Major Asia markets rallied Friday, but still ended mostly lower, or flat, from last week's close. More accounting fraud scandals in the United States are sending investors to Asian shares, say analysts.

Bargain hunters stepped into the Hong Kong market Friday, helping it recover from midweek losses. The Hang Seng Index ended the week at 10,598, up seven points from last Friday's close.

Analysts say the gains in Asia were triggered by revelations that WorldCom, America's number two long-distance carrier, is mired in accounting fraud.
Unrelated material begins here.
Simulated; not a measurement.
{"reaction": "VOCl3 + Si2H6 → VO(SiH3)Cl2 + SiH3Cl", "what": "Silylation in the gas: Cl on V changes places with SiH3 on the Si of Si2H6.", "about": "One reaction of two uncharged molecules in the gas. The first is a precursor for atomic layer or chemical vapour deposition, a fragment of one or the product of its earlier exchanges, and the other a co-reactant, etchant, by-product or radical that it may meet. Such reactions run where doses overlap, and are only analogues of those on a surface. The reaction was listed by rule, so the same pair may react faster in another way, and its molecules may never have been made. Each is taken as a monomer, though some, such as BH3 and many of Al's, dimerise. Formulas show which atoms are joined, and no multiple bonds.", "method": {"program": "PySCF 2.15.1, in Gaussian basis sets with density fitting. Elements beyond Kr have scalar-relativistic core potentials, and lighter ones no relativity.", "search": "The learned potential OrbMol-v2 searched each molecule's shapes, conformers and spins. It sought the path from random guesses with the bonds half made, and by drawing the free molecules together, and followed each saddle down on both sides. Isomers of one complex are taken to interconvert freely.", "structures": "The lowest few forms of each molecule and the lowest path's saddles were relaxed in ωB97X-D3(BJ), in def2-TZVP with def2-SVP on C and H. So were that path's intermediates, and the reactants' complex and the deepest one where the potential binds them by over 34 kJ/mol, in one whole spin. That functional also gave the harmonic vibrations (by finite differences), the dipoles, the Hirshfeld charges and the Mayer bond orders.", "energies": "Single points on those structures in def2-TZVPD, with no counterpoise correction. ωB97M-V is the main method, and each molecule has the spin that is lowest in it. Open shells are unrestricted, and so is a singlet saddle or d complex where ωB97X-D3(BJ) finds that lower. Those states were tested for stability only in that functional, from which the others start. r²SCAN has no exact exchange, and usually puts barriers too low. Spin–orbit coupling is left out, but for the levels of free O, OH and halogen atoms, which are from separate first-order PBE0 runs in our DFT code.", "CCSD(T)": "On restricted Hartree–Fock orbitals with a frozen core, in def2-TZVPP, plus MP2's change on going to def2-QZVPP. It isn't extrapolated to a complete basis. Transition metals' outer s and p shells, and the d shells of Ga to Br and In to I, are correlated in these valence bases with no counterpoise correction, which overbinds their saddles and complexes (by 9 to 26 kJ/mol, or 16 to 39%, in three tests in MP2).", "thermal_terms": "Ideal gases at 1 bar, of rigid rotors with unscaled harmonic vibrations, each in one conformer. The entropy of modes under about 100 cm⁻¹ is damped by Grimme's formula. All the methods share these terms.", "rates": "Transition-state theory from the free reactants over each saddle, with Eckart's tunnelling. That is in series with their meeting, as hard spheres 5 Å across, and with the products' parting, by detailed balance with such a meeting (or for a single product, with its falling apart at kT/h). They're forward rates, in the limit of high pressure, with any complex in a steady state. An error of 10 kJ/mol changes one eightfold at 300 °C. The shared entropies' error can be tenfold too, and isn't in the spread."}, "known_errors": ["Against measurements on small molecules, ωB97M-V missed three of our five marks. Its reaction enthalpies are off by 7 kJ/mol on average (8%) in 27 cases with no transition metal, which passed, and by 20 (24%) in 14 with one, which missed. Its 16 rates of abstraction are off threefold on average, which passed. Its 12 other rates are off twentyfold, and their changes between like cases by 106%, which missed. The worst are its only two of transition metals: Ti(NMe2)4 with NH3 is ten million times too slow, for no known reason, and Fe(CO)4 with H2, which changes spin, 20,000 times too fast. Its 20 activation energies are off by 7 kJ/mol (42%), which missed. In that order CCSD(T), which lacks that Ti case, is off by 6%, 16%, elevenfold, eightfold and 21%. Four more cases have no calculated rate. Nearly all the rates are of silanes and germanes, and none is of Mo, W, Ru, Rh or Ir, nor of an exchange between centres, a silylation, an addition to an oxo or a transfer of O.", "In 47 random cases with a rate, most of them small, a separate search from other random starts gave one over ten times higher in 1 (2%), by 300,000 times, and over ten times lower in 2."], "molecules": {"VOCl3": {"spin": "singlet", "reacting_bonds": ["V–Cl 2.12 Å, order 1.12"], "charges_e": ["V +0.45"], "dipole_D": 0.34, "symmetry_number": 3}, "Si2H6": {"spin": "singlet", "reacting_bonds": ["Si–Si 2.33 Å, order 0.95"], "charges_e": ["Si +0.20"], "dipole_D": 0.0, "symmetry_number": 6}, "VO(SiH3)Cl2": {"spin": "singlet", "reacting_bonds": ["V–Si 2.45 Å, order 0.90"], "charges_e": ["V +0.38"], "dipole_D": 1.19, "symmetry_number": 1}, "SiH3Cl": {"spin": "singlet", "reacting_bonds": ["Si–Cl 2.05 Å, order 1.13"], "charges_e": ["Si +0.34"], "dipole_D": 1.34, "symmetry_number": 3}}, "reaction_enthalpy_at_298_K_kJ_mol": {"ωB97M-V": -7.1, "PW6B95-D3(BJ)": 12.0, "PBE0-D3(BJ)": 20.6, "r²SCAN-D4": 39.6, "CCSD(T)": 5.7, "range": "46.7 kJ/mol, 275% of their mean size", "signs": "differ"}, "of_which_zero_point_kJ_mol": 1.3, "reaction_entropy_at_298_K_J_mol_K": 17.3, "ωB97M-V_reaction_free_energy_at_1_bar_kJ_mol": {"100 °C": -13.2, "200 °C": -14.2, "300 °C": -15.1, "400 °C": -16.0}, "paths": [{"whole_spin": "singlet", "tries": 192, "path": "The lowest found. A lower one may exist.", "stages": [{"saddle_between": "the reactants' complex and the products' complex, by descents in DFT", "imaginary_mode_cm-1": "159i", "enthalpy_over_the_free_reactants_at_298_K_kJ_mol": {"ωB97M-V": 131.9, "PW6B95-D3(BJ)": 120.7, "PBE0-D3(BJ)": 132.2, "r²SCAN-D4": 148.9, "CCSD(T)": 144.7, "range": "28.2 kJ/mol, 21% of their mean size", "signs": "agree"}, "of_which_zero_point_kJ_mol": 8.1, "entropy_at_298_K_J_mol_K": -168.9, "parting": ["V–Cl 2.42 Å, order 0.58", "Si–Si 2.60 Å, order 0.38"], "forming": ["V–Si 2.59 Å, order 0.68", "Si–Cl 2.31 Å, order 0.66"], "other_bonds_between_the_two": ["V–Si 2.77 Å, order 0.25"], "charge_on_the_first_reactants_atoms_e": -0.22, "structure_Å": "V 0.00 0.00 0.00; Cl -0.13 1.27 1.79; Cl 2.11 -0.42 -0.30; Cl -1.83 1.26 -0.96; O -0.66 -1.36 0.26; Si 0.11 1.86 -2.05; H 1.26 1.39 -2.87; H 0.71 2.26 -0.75; H -0.56 2.95 -2.80; Si -0.22 -0.69 -2.48; H -1.34 -1.65 -2.39; H 1.00 -1.24 -3.10; H -0.75 0.38 -3.42"}]}], "rates": {"°C": [100, 200, 300, 400], "log10_rate_constant_cm3_per_molecule_and_s": {"ωB97M-V": [-33.7, -29.7, -27.0, -25.1], "PW6B95-D3(BJ)": [-32.2, -28.4, -26.0, -24.3], "PBE0-D3(BJ)": [-33.8, -29.7, -27.0, -25.1], "r²SCAN-D4": [-36.1, -31.6, -28.6, -26.4], "CCSD(T)": [-35.5, -31.1, -28.2, -26.1], "range": [3.9, 3.2, 2.6, 2.1]}, "ωB97M-V_log10_chance_per_collision": [-24.2, -20.2, -17.6, -15.8], "ωB97M-V_limited_at_300_°C_by": "a saddle", "ωB97M-V_tunnelling_factor_at_the_highest_saddle": [1.0, 1.0, 1.0, 1.0]}, "doubts": ["Some of these results are doubtful; see the notes after them."], "notes_on_the_results": {"doubts": ["In ωB97X-D3(BJ) VO(SiH3)Cl2 has a singlet form at least 83 kJ/mol lower, in which a new O–Si bond has formed, so it may not last."]}, "run_times": ["search over shapes, conformers and spins, with the learned potential OrbMol-v2, 4 runs (5 to 8 atoms): 12 to 25 s each on 4 vCPUs (AMD EPYC, Intel Xeon).", "ωB97X-D3(BJ) relaxations and vibrations, and single points in four functionals, in PySCF, 2 runs (5 to 8 atoms): 162 to 304 s each on 8 vCPUs (AMD EPYC).", "ωB97X-D3(BJ) relaxations and vibrations, and single points in four functionals, in PySCF, 2 runs (5 to 8 atoms): 37 to 60 s each on 4 vCPUs (AMD EPYC).", "search for a reaction's path, with the learned potential OrbMol-v2, 2 runs (13 atoms): 231 to 458 s each on 16 vCPUs (AMD EPYC, Intel Xeon).", "ωB97X-D3(BJ) saddle search and vibrations, and single points in four functionals, in PySCF (13 atoms): 4,150 s on 8 vCPUs (AMD EPYC).", "CCSD(T) in a triple-zeta basis, and MP2 in that and a quadruple-zeta one, in PySCF (13 atoms): 3,933 s on 16 vCPUs (AMD EPYC).", "CCSD(T) in a triple-zeta basis, and MP2 in that and a quadruple-zeta one, in PySCF, 2 runs (5 to 8 atoms): 396 to 873 s each on 8 vCPUs (AMD EPYC).", "CCSD(T) in a triple-zeta basis, and MP2 in that and a quadruple-zeta one, in PySCF, 2 runs (5 to 8 atoms): 24 to 59 s each on 4 vCPUs (AMD EPYC)."]}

Economist Marc Faber expects the gains to continue. "There has been a major shift of money flow away from the U.S. to Asia, and I think this will continue. Whether we have a recession again in the U.S., which I think is very likely, the double-dip, or not, the Asian markets are bound to outperform the U.S.," Mr. Faber said.

In Tokyo, telecommunications, technology and automaker issues strengthened the market. The Nikkei average closed this Friday at 10,621, up 2.5 percent from last Friday. Electronics maker Sony jumped 5 percent, while NEC rose four percent. Analysts say Tokyo stocks mirrored new optimism in the U.S. market.

In Taipei, the Taiex ended at 5,153, down 5 percent from last Friday.

Seoul shares were up following Thursday's down day, finishing at 742. That closing was still more than four percent below last Friday's finish.

Semi-conductor-related issues rallied for a second straight day, recovering some of Wednesday's heavy losses. Samsung Electronics, the world's biggest computer memory-chip maker, soared more than 5 percent.